State lawmakers must recast at least one House district after the state Supreme Court ruled Friday that the district was drawn unconstitutionally four years ago.

Redrawing House District 18 in Pender County could create a domino effect, however, requiring other legislative districts to be redrawn as well. Observers also said the ruling could impact how minority districts are drawn in a statewide redistricting that will follow the 2010 census.

The court split 4-2 in the decision, ruling along party lines, that Pender County should never have been split into two House districts in 2003. The justices ordered the district be redrawn, but said the process could wait until after the 2008 elections because the General Assembly won't convene again until next May, after the filing period for 2008 candidates has closed.

"We are cognizant that the General Assembly will need time to redistrict not only House District 18 but also other legislative districts directly and indirectly affected by this opinion," said the ruling, written by Associate Justice Robert Edmunds. "To minimize disruption to the ongoing election cycle, the remedy ... shall be stayed until after the 2008 election."

After twice having courts overturn legislative maps drawn after the 2000 census, lawmakers devised a map in 2003 that included splitting Pender County into two House districts because it didn't have the population to form its own district. District 18 was drawn to eate to include 42 percent minority voters by combining parts of Pender and New Hanover counties.

The District 18 seat is held by embattled Rep.
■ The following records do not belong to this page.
Learned estimates of DFT results for materials that may not exist (not first-principles results):

At the ML model of a dielectric-dependent hybrid+SOC level, the interface of NaTaO3 with SrHfO3, strained to SrTiO3 (001) (remark: this method failed a lab check) shows a hole barrier from NaTaO3 into SrHfO3 of 0.08 eV.

At the ML model of a dielectric-dependent hybrid+SOC level, the interface of AgTa0.75Nb0.25O3 with KTa0.25Nb0.75O3, strained to LaInO3 (001) (remark: this method failed a lab check) shows a hole barrier from AgTa0.75Nb0.25O3 into KTa0.25Nb0.75O3 of 0.33 eV.

At the ML model of a dielectric-dependent hybrid+SOC level, PbHfO3/NaSbO3 on CaTiO3(001) (remark: this method failed a lab check) shows a hole barrier from PbHfO3 into NaSbO3 of 2.01 eV.

According to an ML model of a dielectric-dependent hybrid+SOC, LaScO3/SrHf0.25Sn0.75O3 on LaScO3(001) (remark: this method failed a lab check) has a hole barrier from LaScO3 into SrHf0.25Sn0.75O3 of 0.60 eV.

According to an ML model of a dielectric-dependent hybrid+SOC, the interface of β-Al0.5In0.5GaO3 with β-(Al0.375Ga0.625)2O3, strained to β-Al1.25In0.25Ga0.5O3 (−201) (remark: this method failed a lab check) has a hole barrier from β-Al0.5In0.5GaO3 into β-Al0.75Ga1.25O3 of 0.56 eV.

According to an ML model of a dielectric-dependent hybrid+SOC, the interface of KNbO3 with BiScO3, strained to La0.5Bi0.5LuO3 (001) (remark: this method failed a lab check) has a hole barrier from KNbO3 into BiScO3 of -0.26 eV.

At the ML model of a dielectric-dependent hybrid+SOC level, the interface of Ca0.5Pb0.5Zr0.5Ge0.5O3 with Ca0.5Pb0.5SnO3, strained to LSAT (001) (remark: this method failed a lab check) shows a hole barrier from Ca0.5Pb0.5Zr0.5Ge0.5O3 into Ca0.5Pb0.5SnO3 of 0.23 eV.

At the ML model of a dielectric-dependent hybrid+SOC level, the interface of KTa0.75Nb0.25O3 with Ba0.5Pb0.5TiO3, strained to LaGaO3 (001) (remark: this method failed a lab check) shows a hole barrier from KTa0.75Nb0.25O3 into Ba0.5Pb0.5TiO3 of -1.22 eV.

At the ML model of a dielectric-dependent hybrid+SOC level, the interface of K0.5Ag0.5TaO3 with Ca0.5Pb0.5Sn0.25Ti0.75O3, strained to LSAT (001) (remark: this method failed a lab check) shows a hole barrier from K0.5Ag0.5TaO3 into Ca0.5Pb0.5Sn0.25Ti0.75O3 of -0.99 eV.

At the ML model of a dielectric-dependent hybrid+SOC level, the interface of Ba0.5Sr0.5Sn0.5Ge0.5O3 with NaSbO3, strained to SrTiO3 (001) (remark: this method failed a lab check) shows a hole barrier from Ba0.5Sr0.5Sn0.5Ge0.5O3 into NaSbO3 of 0.64 eV.

At the ML model of a dielectric-dependent hybrid+SOC level, the interface of YAl0.25In0.75O3 with Y0.5Bi0.5Al0.25Sc0.75O3, strained to KTa0.75Nb0.25O3 (001) (remark: this method failed a lab check) shows a hole barrier from YAl0.25In0.75O3 into Y0.5Bi0.5Al0.25Sc0.75O3 of -0.83 eV.

According to an ML model of a dielectric-dependent hybrid+SOC, PbZrO3/NaNb0.75Sb0.25O3 on KSbO3(001) (remark: this method failed a lab check) has a hole barrier from PbZrO3 into NaNb0.75Sb0.25O3 of 1.03 eV.

At the ML model of a dielectric-dependent hybrid+SOC level, the interface of KTa0.5Sb0.5O3 with CaHfO3, strained to SrTiO3 (001) (remark: this method failed a lab check) shows a hole barrier from KTa0.5Sb0.5O3 into CaHfO3 of -0.38 eV.

At the ML model of a dielectric-dependent hybrid+SOC level, the interface of β-(Al0.75Ga0.25)2O3 with β-(Al0.375Ga0.625)2O3, strained to β-Al1.25In0.5Ga0.25O3 (−201) (remark: this method failed a lab check) shows a hole barrier from β-Al1.5Ga0.5O3 into β-Al0.75Ga1.25O3 of -0.26 eV.

According to an ML model of a dielectric-dependent hybrid+SOC, the interface of KNbO3 with BaSnO3, strained to LaGaO3 (001) (remark: this method failed a lab check) has a hole barrier from KNbO3 into BaSnO3 of 0.46 eV.

According to an ML model of a dielectric-dependent hybrid+SOC, the interface of SrHf0.5Ti0.5O3 with PbSn0.5Ti0.5O3, strained to SrHf0.25Ge0.75O3 (001) (remark: this method failed a lab check) has a hole barrier from SrHf0.5Ti0.5O3 into PbSn0.5Ti0.5O3 of -1.08 eV.

At the ML model of a dielectric-dependent hybrid+SOC level, the interface of β-Al1.5In0.25Ga0.25O3 with β-Al1.25In0.25Ga0.5O3, strained to β-Al0.5In0.25Ga1.25O3 (001) (remark: this method failed a lab check) shows a hole barrier from β-Al1.5In0.25Ga0.25O3 into β-Al1.25In0.25Ga0.5O3 of -0.07 eV.

According to an ML model of a dielectric-dependent hybrid+SOC, the interface of β-Al0.25In0.25Ga1.5O3 with β-(Al0.25Ga0.75)2O3, strained to β-Al0.25Ga1.75O3 (010) (remark: this method failed a lab check) has a hole barrier from β-Al0.25In0.25Ga1.5O3 into β-Al0.5Ga1.5O3 of -0.04 eV.

At the ML model of a dielectric-dependent hybrid+SOC level, the interface of BiAl0.75Ga0.25O3 with BiAlO3, strained to YAlO3 (001) (remark: this method failed a lab check) shows a hole barrier from BiAl0.75Ga0.25O3 into BiAlO3 of 0.15 eV.

At the ML model of a dielectric-dependent hybrid+SOC level, SrHfO3/Sr0.5Ca0.5HfO3 on Ba0.5Ca0.5TiO3(001) (remark: this method failed a lab check) shows a hole barrier from SrHfO3 into Sr0.5Ca0.5HfO3 of 0.00 eV.

According to an ML model of a dielectric-dependent hybrid+SOC, the interface of BaHf0.25Ti0.75O3 with BaSnO3, strained to PbZrO3 (001) (remark: this method failed a lab check) has a hole barrier from BaHf0.25Ti0.75O3 into BaSnO3 of 0.62 eV.

According to an ML model of a dielectric-dependent hybrid+SOC, the interface of β-Al0.75In0.5Ga0.75O3 with β-(Al0.75In0.25)2O3, strained to β-Ga2O3 (001) (remark: this method failed a lab check) has a hole barrier from β-Al0.75In0.5Ga0.75O3 into β-Al1.5In0.5O3 of 0.37 eV.

According to an ML model of a dielectric-dependent hybrid+SOC, the interface of AgNbO3 with LaIn0.5Lu0.5O3, strained to Ba0.5Sr0.5HfO3 (001) (remark: this method failed a lab check) has a hole barrier from AgNbO3 into LaIn0.5Lu0.5O3 of 0.58 eV.

According to an ML model of a dielectric-dependent hybrid+SOC, the interface of Y0.5Bi0.5LuO3 with LaLuO3, strained to BaSnO3 (001) (remark: this method failed a lab check) has a hole barrier from Y0.5Bi0.5LuO3 into LaLuO3 of 0.64 eV.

Thomas Wright, a Wilmington Democrat under investigation by the State Board of Elections for possible campaign finance violations and by the State Bureau of Investigation in a fraud case.

Pender County officials sued over the redistricting, and the Supreme Court ruling announced Friday said it violated the state constitution's "whole county provision" that prohibits splitting counties to create legislative districts.

Chief Justice Sarah Parker and Associate Justice Patricia Timmons-Goodson disagreed with the ruling, saying lawmakers correctly drew District 18 to comply with the federal Voting Rights Act.

"We recognize that, like the application or exercise of most constitutional rights, the right of the people of this state to legislative districts which do not divide counties is not absolute," Parker wrote in her dissent.